I was rather shocked today to find a column on CSM from a former managing editor arguing that the reason the US is struggling in Iraq (and didn't win in Korea and Vietnam) is our unwillingness to engage in total war. And what, exactly, does John Dillin mean by total war? The complete destruction of an enemy nation, including massive civilian casualties. As examples he cites the firebombing of Dresden and Tokyo, the nuking of Hiroshima and Nagasaki, Sherman ravaging the American South. There's certainly a compelling argument that such tactics should never be acceptable (particularly compelling with respect to the bombings of Hiroshima and Nagasaki for which there is compelling evidence to suggest the bombings were completely unnecessary to prompt Japanese surrender and had far more to do with the Cold War than WWII). But even accepting the premise that such attacks can sometimes be permissible, there's a pretty major difference between those situations and Iraq: in each of those conflicts the US faced an active state opponent, with troops in the field and territory under its control.
The idea of waging such a war in Iraq is not only absurd, but morally reprehensible in the extreme. We don't face state opposition. The Iraq government is our putative ally. We control the entirety of Iraq. For us to target Iraqi population centers for indiscriminate bombing wouldn't be waging war, but rather an exercise in genocide. At least in WWII there was always a means for our opponents to end the slaughter: unconditional surrender. What would signal a stopping point in Iraq? The Iraqi state has already conceded. It would simply be a gratuitous massacre lasting until our bloodlust had been sated.
But would it work? Perhaps if we slaughtered millions of Iraqis the insurgents would throw in the towel (although a couple million dead Vietnamese argue to the contrary).

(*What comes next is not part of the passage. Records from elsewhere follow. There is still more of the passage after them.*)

RPBE ΔSCF on r2SCAN+rVV10 geometries run on Ir(111), with a quarter layer of O in fcc hollows (2×2), P atom (bonded to 3 H, and to Ir of the surface) of intact adsorbed PH3, coverage 0.98 per nm² (remark: not checked against measurements; at best metastable, as a reacted form is lower) finished: XPS chemical shift of P 2p3/2 vs. P bonded to 3 H in PH3(g) (adsorbate-free surface work function added) = -0.88 eV
ωB97M-V//PBE0-D3(BJ) run on gas-phase reaction Mo(NMe2)4 + HF → MoF(NMe2)3 + HNMe2 (remark: not checked against measurements) finished: reaction enthalpy change, ΔH_rxn (298 K) = -51.0 kJ mol⁻¹, Gibbs free energy change of the reaction at 298 K and 1 bar = -64 kJ mol⁻¹, Gibbs free energy change of the reaction at 500 K and 1 bar = -74 kJ mol⁻¹, Gibbs free energy change of the reaction at 700 K and 1 bar = -84 kJ mol⁻¹
r2SCAN+rVV10 run on bare α-Al2O3(0001), ligand transfer O* + SiF4 → O-SiF3* + F*, which hands F to a top Al atom (originally bonded to 3 O), 1.37 nm² cell (remark: the saddle may be that of another motion) finished: Bader charge of the reacting O atom at the transition state = -1.71 e, Bader charge of the reacting Al atom at the transition state = 2.59 e, Bader charge of the reacting Si atom at the transition state = 3.35 e, Bader charge of the reacting F atom at the transition state = -0.88 e
rev-vdW-DF2 run on Al(N(CH3)2)3 adspecies on the (110) surface of Al/Ni-terminated NiAl (remark: this method missed its lab check) finished: adsorption energy (negative values indicate binding) = -2.57 eV, formation energy relative to Al(s), CH4(g), NH3(g) and H2(g) = 2.40 eV
ωB97X-D3(BJ) run on gaseous BCl3(PH3)⁺, doublet, in loosely held pieces, cation of: trichloro(phosphine)boron (remark: DFT may falsely share the charge between the ion's pieces) finished: minimum interatomic separation between B and Cl = 1.699 angstrom, B–P separation = 3.422 angstrom
r2SCAN + Boltzmann transport with a constant mean free path run on monoclinic Ca5Pt2 (C2/c), r2SCAN-relaxed structure, b < c < a (remark: not checked against measurements) finished: Δρ⊥/ρ0 (orbital, averaged over three axes, Bλ = 100 T·nm) = 3.7 %, Δρ⊥/ρ0 (orbital, averaged over three axes, Bλ = 1000 T·nm) = 81 %, ordinary (orbital) longitudinal magnetoresistance averaged over three axes at a field–mean-free-path product of 100 T nm = 2.2 %, ordinary (orbital) longitudinal magnetoresistance averaged over three axes at a field–mean-free-path product of 1000 T nm = 45 %
harmonic transition-state theory on r2SCAN+rVV10//rev-vdW-DF2 run on splitting of Al(CH3)2* into Al(CH3)* + CH3* on the mixed aluminum/scandium-terminated Al3Sc(111) surface (remark: the same calculation in rev-vdW-DF2 missed its lab check on barriers) finished: log10(k1/s⁻¹), forward step, T = 200 °C = 4.1, log10(k1/s⁻¹), forward step, T = 300 °C = 5.6, log10(k1/s⁻¹), forward step, T = 400 °C = 6.6, log10(k_rev/s⁻¹) at 300 °C, per site at unit coverages = 5.3
DFT-r2SCAN run on hexagonal SiC (P63mc), glide on (0001) with slip vector 1/3[2-1-10], shuffle set finished: slip vector magnitude = 3.075 angstrom
DFT-HSE06 run on polar Pca2₁ phase of HfO2 with 3.12 cat.% Sc and 3.12 cat.% Nb, stress-free, one Hf30ScNbO64 SQS, monodomain, 1 = long axis, 3 = polarization direction with fluorite as the nonpolar reference (remark: not checked against measurements) finished: elastic constant C44 = 98 GPa, elastic constant C55 = 90 GPa, elastic constant C66 = 134 GPa
transition-state theory on HSE06-D3(BJ)//r2SCAN+rVV10 run on a-SiO2 (4.1 OH/nm²), MoOCl4 adsorbed, 1.45 nm² supercell (remark: not checked against measurements; one patch of a glass that a learned potential made; the slab has a lower form) finished: Ea(molecular desorption, 250 °C) in the Arrhenius rate law = 0.87 eV, log10 of the molecular desorption rate constant in s⁻¹ at 150 °C = 7.0, log10 of the molecular desorption rate constant in s⁻¹ at 250 °C = 9.0, log10 of the molecular desorption rate constant in s⁻¹ at 350 °C = 10.4, log10 of the molecular desorption rate constant in s⁻¹ at 450 °C = 11.3
rev-vdW-DF2//r2SCAN+rVV10 run on Mo (110), bare, bis(cyclopentadienyl)dihydridomolybdenum adsorbed on a full inhibitor layer of acetic acid (bound by AcOH → C2H3O* + O* + ½ H2; 3.9 per nm²), 1.54 nm² supercell (remark: not checked against measurements) finished: molecular adsorption energy, E(surface + molecule) − E(surface) − E(molecule) = 0.03 eV
DD-r2SCAN run on monoclinic HfO2 (P21/c), Tc on Hf's site, net spin 0 μB at charge +3 and 1 μB at charge +2 finished: offset ΔQ of the potential energy curve minima for charge states +3 and +2 = 2.24 amu^½ Å, largest atom displacement on changing charge state, +3/+2 = 0.15 angstrom
CCSD(T)//ωB97X-D3(BJ) run on gaseous CoClBr2, name: dibromochlorocobalt (remark: not checked against measurements; not a one-electron transition, so may not be a spectrum's first strong band) finished: EA_v = 4.13 eV, anion vertical detachment energy = 4.83 eV
ωB97X-D3(BJ) run on gaseous SiH(NiPr2), name: (diisopropylamido)hydridosilicon finished: E_ZPE = 5.582 eV
rev-vdW-DF2//r2SCAN+rVV10 run on clean (100)-oriented TiN surface, reaction Ru(chd)(CO)3 → C9H7O3Ru* + H* (by C-H scission, on the surface's metal atoms; Ru(chd)(CO)3 = tricarbonyl(1,3-cyclohexadiene)ruthenium) at a full inhibitor layer of acetylacetone (enol) (bound by Hacac → C5H7O2* + ½ H2; 3.4 per nm²), 1.78 nm² supercell (remark: not checked against measurements; from a constrained structure, not a true saddle; its electronic state is in doubt) finished: barrier height measured from the adsorbed state = 5.27 eV
r2SCAN+rVV10 run on β-Si3N4(0001) with mixed NH2 (6.0 per nm²) and NH (6.0 per nm²) termination, reaction N-H* + SiH2(NEt2)2 → N-SiH2(NEt2)* + HNEt2 (first ligand exchange), 1.50 nm² surface cell finished: transition-state interatomic distance of the H–N bond made in the reaction = 1.35 angstrom, transition-state interatomic distance of the Si–N bond made in the reaction = 1.90 angstrom, R(N-H) in the transition-state geometry, bond broken = 1.31 angstrom, R(Si-N) in the transition-state geometry, bond broken = 1.92 angstrom, lower bound on the imaginary frequency of the transition state = 1380 1/cm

But even if they did, and even if we weren't troubled by the morality of it, where would this leave us internationally? Could anyone ever again regard us as a force for good in the world? Would our standing in the conflict with Al Qaeda and political extremism be improved? It would be an umitigated disaster.
Dillin's argument strikes me as another reflection of the general frustration that our military opponents have evolved and adapted in the days since WWII. The tactics we used there cannot work anymore, and that's no accident. It is precisely because the US military is amazingly proficient at total war that no enemy will ever allow us to bring that proficiency to bear. They know that for all our might in defeating armies and conquering territory, when it comes to holding territory over the long term, we are merely human. They can concede the field then engage us in a knife fight. And in doing so they gain the added benefit of transforming a military conflict into a political one, happily revealing our serious deficiencies in that arena. Our enemies have learned from the wars of the last century and moved on. Maybe it's time we did the same.